|
|
|
|
|
by raarky
4481 days ago
|
|
Nice. I'm building something similar in my spare time. It performs multi-color image searching on street wear. You can select a bunch of colors and adjust the ratios. Here's a very early in-development version.
http://www.inthatstyle.com/womens?colors=73a1d3,e84b34&ratio... (I'm a little worried about posting that on HN since it's unoptimized and will probably crash.) I'm currently working on skin detection & exclusion during the color detection phase and am looking at using basic machine learning techniques. The key challenge I'm facing is differences in skin tones. |
|
Try looking at the chromatic colour rather than the RGB values. You can get extremely far with just this, most skin colours fall into one of two peaks [0], no machine learning needed.

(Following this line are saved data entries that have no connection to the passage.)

First-principles data

Compound & Space group & System & Theory & Remark & Result \\
\hline
Ga$_{4}$NPAs$_{2}$ & No. 25 & phosphorus-site sulfur, 1 out of 4 & r²SCAN+SOC & - & density of states within about 0.4 eV of the Fermi level 0.092 states/eV per atom \\
ScFeCo$_{2}$Sb$_{2}$ & No. 31 & - & DFT (LDA) & - & density of states within about 0.4 eV of the Fermi level 0.550 states/eV per atom; spin polarisation near the Fermi level 30.52 %; largest spin moment on one atom 2.534 μB \\
LaYCu$_{2}$ & No. 225 & copper-site cobalt, 1 out of 16 & AM05 & - & density of states within about 0.4 eV of the Fermi level 0.877 states/eV per atom \\
AuAgIn & No. 107 & indium-site magnesium, 20% Mg doping & HSE03 & - & density of states within about 0.4 eV of the Fermi level 0.262 states/eV per atom \\
Rh$_2$UB$_2$C & Fmmm & - & DFT-PBEsol & - & density of states within about 0.4 eV of the Fermi level 1.058 states/eV per atom; spin polarisation near the Fermi level 57.55 %; shear modulus (Hill average) 65.13 GPa; Young's modulus (Hill average) 179.4 GPa; largest spin moment on one atom 1.535 μB; Poisson's ratio (Hill average) 0.378 \\
CoAg$_{2}$Cu & No. 25 & - & r²SCAN+rVV10 & doubtful: the cells may be in different spin or electronic states, so their differences needn't come from the stated change & density of states within about 0.4 eV of the Fermi level 0.463 states/eV per atom; spin polarisation near the Fermi level -37.59 % \\
La3Au8Al3 & P-1 & neutral Au vacancy (site 3 of 4), 28-atom cell & DFT-PBEsol & - & density of states within about 0.4 eV of the Fermi level 0.551 states/eV per atom \\
zirconium monotelluride & No. 187 & zirconium-site tungsten, 1 out of 18 & rev-vdW-DF2 & - & density of states within about 0.4 eV of the Fermi level 0.400 states/eV per atom \\
Ag$_{5}$In$_{3}$ & No. 156 & - & WC & - & density of states within about 0.4 eV of the Fermi level 0.326 states/eV per atom \\
ZrNbSn$_{2}$S$_{8}$ & No. 6 & tin-site bismuth (site 2 of 2), 1 out of 8 & r²SCAN+D3(BJ) & - & density of states within about 0.4 eV of the Fermi level 0.186 states/eV per atom \\
TiNbW4N6 & Pmm2 & neutral W vacancy (site 1 of 2), 48-atom cell & DFT-r2SCAN & - & density of states within about 0.4 eV of the Fermi level 0.296 states/eV per atom \\
ordered Mg$_{0.625}$Zn$_{0.375}$ & No. 193 & - & HSE12 & - & density of states within about 0.4 eV of the Fermi level 0.283 states/eV per atom \\
Ba$_{2}$IrO$_{6}$ & No. 186 & neutral iridium vacancy, periodic cell with 54 atoms & DFT-PBEsol & - & density of states within about 0.4 eV of the Fermi level 0.526 states/eV per atom \\
Fe$_{7}$PtNi$_{6}$ & No. 123 & iron-site cobalt (site 1 of 4), 14.3% Co doping & DFT-PBEsol & - & density of states within about 0.4 eV of the Fermi level 0.860 states/eV per atom; spin polarisation near the Fermi level -42.12 %; net spin moment of the cell 21.62 μB; largest spin moment on one atom 2.643 μB \\
Sc2ZnAl2 & P4/mbm & Ga substituting for Al, 1 in 16 & DFT (LDA) & - & density of states within about 0.4 eV of the Fermi level 0.548 states/eV per atom \\
Co$_{3}$Si & No. 194 & cobalt-site antimony, 1 out of 18 & DFT-PBEsol & - & density of states within about 0.4 eV of the Fermi level 1.262 states/eV per atom \\
CaCo2B2N & I4/mmm & Se substituting for N, 1 in 5 & AM05 & - & density of states within about 0.4 eV of the Fermi level 0.743 states/eV per atom; spin polarisation near the Fermi level -3.69 %; net spin moment of the cell 0.306 μB; largest spin moment on one atom 0.075 μB \\
Na$_{2}$MgIrO$_{4}$ & No. 10 & oxygen-site nitrogen (6-fold site), 12.5% N doping & DFT-r2SCAN & - & density of states within about 0.4 eV of the Fermi level 0.232 states/eV per atom; spin polarisation near the Fermi level -22.27 %; net spin moment of the cell 2.8 μB; largest spin moment on one atom 0.705 μB \\
ScPd2Ga & Fm-3m & Pb substituting for Ga, 25% Pb & OFR2 & - & density of states within about 0.4 eV of the Fermi level 0.500 states/eV per atom \\
Ru2Si & Pnma & Pb substituting for Ru (site 1 of 2), 12.5% Pb & DFT-PBEsol & - & density of states within about 0.4 eV of the Fermi level 0.666 states/eV per atom \\
TiRu$_{6}$Al$_{5}$ & No. 139 & neutral ruthenium vacancy (next to 8 Al), periodic cell with 24 atoms & DFT-PBEsol & - & density of states within about 0.4 eV of the Fermi level 0.690 states/eV per atom \\
Ba$_{3}$In$_{5}$ & No. 194 & neutral indium-on-barium antisite (18-fold site), periodic cell with 32 atoms & DFT-r2SCAN & - & density of states within about 0.4 eV of the Fermi level 0.517 states/eV per atom \\
Ba$_{2}$CaAu & No. 123 & - & DFT-HSE06 & - & density of states within about 0.4 eV of the Fermi level 0.864 states/eV per atom \\
A15 V$_{3}$Sn & - & vanadium-site indium, 1 out of 24 & r²SCAN+SOC & - & density of states within about 0.4 eV of the Fermi level 0.984 states/eV per atom \\
Nb$_{2}$TiC$_{3}$ & No. 12 & carbon-site nitrogen (site 1 of 2), 1 out of 18 & DFT-r2SCAN & - & density of states within about 0.4 eV of the Fermi level 0.315 states/eV per atom \\
Y3AsS2 & Immm & neutral B interstitial, 30-atom cell & DFT-HSE06 & - & density of states within about 0.4 eV of the Fermi level 0.303 states/eV per atom \\
Au$_{3}$Cu$_{13}$ & No. 38 & gold-site silver (next to 2 Au and 10 Cu), 1 out of 6 & SOGGA & - & density of states within about 0.4 eV of the Fermi level 0.293 states/eV per atom \\
Sc$_{4}$Hf$_{5}$ZrCo$_{4}$ & No. 1 & - & HSE12 & - & density of states within about 0.4 eV of the Fermi level 0.707 states/eV per atom \\
HfZrSbAs & P63mc & - & BEEF-vdW & - & density of states within about 0.4 eV of the Fermi level 0.319 states/eV per atom \\
TiTaAlC & No. 187 & titanium-site vanadium, 1 out of 8 & DFT-HSE06 & - & density of states within about 0.4 eV of the Fermi level 0.269 states/eV per atom \\
Zr$_{2}$V$_{3}$Ir & No. 166 & - & AM05 & - & density of states within about 0.4 eV of the Fermi level 0.895 states/eV per atom \\
CaSb3 & C2/m & neutral O interstitial, 32-atom cell & HISS & doubtful: the cells may differ in a second way, such as a distortion that only some of them made, so their differences needn't come from the stated change & density of states within about 0.4 eV of the Fermi level 0.058 states/eV per atom \\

Once you've got this, edge detection & a few other bits should give you pretty reliable skin blocks. I've used it a few times before. Here's a presentation I did some years ago that I apparently still have on my desktop: http://files.figshare.com/1409002/1.pdf [1]
[0] http://www-cs-students.stanford.edu/~robles/ee368/skincolor....
[1] Calvert, Ian (2014): Finger pointing detection. figshare. http://dx.doi.org/10.6084/m9.figshare.953171
EDIT - I'm sure there are many good approaches for this, and many fancy ones. This is very simple and was researched/written purely for fun in a couple of weeks.
EDIT 2 - The final slide shows the more interesting part, where you use edge detectors to guide your estimation of what is inside or outside a shape. That plus an adaptive threshold (designed to stop if the number of pixels included jumped rapidly) got some good results, but I've not got the code any more.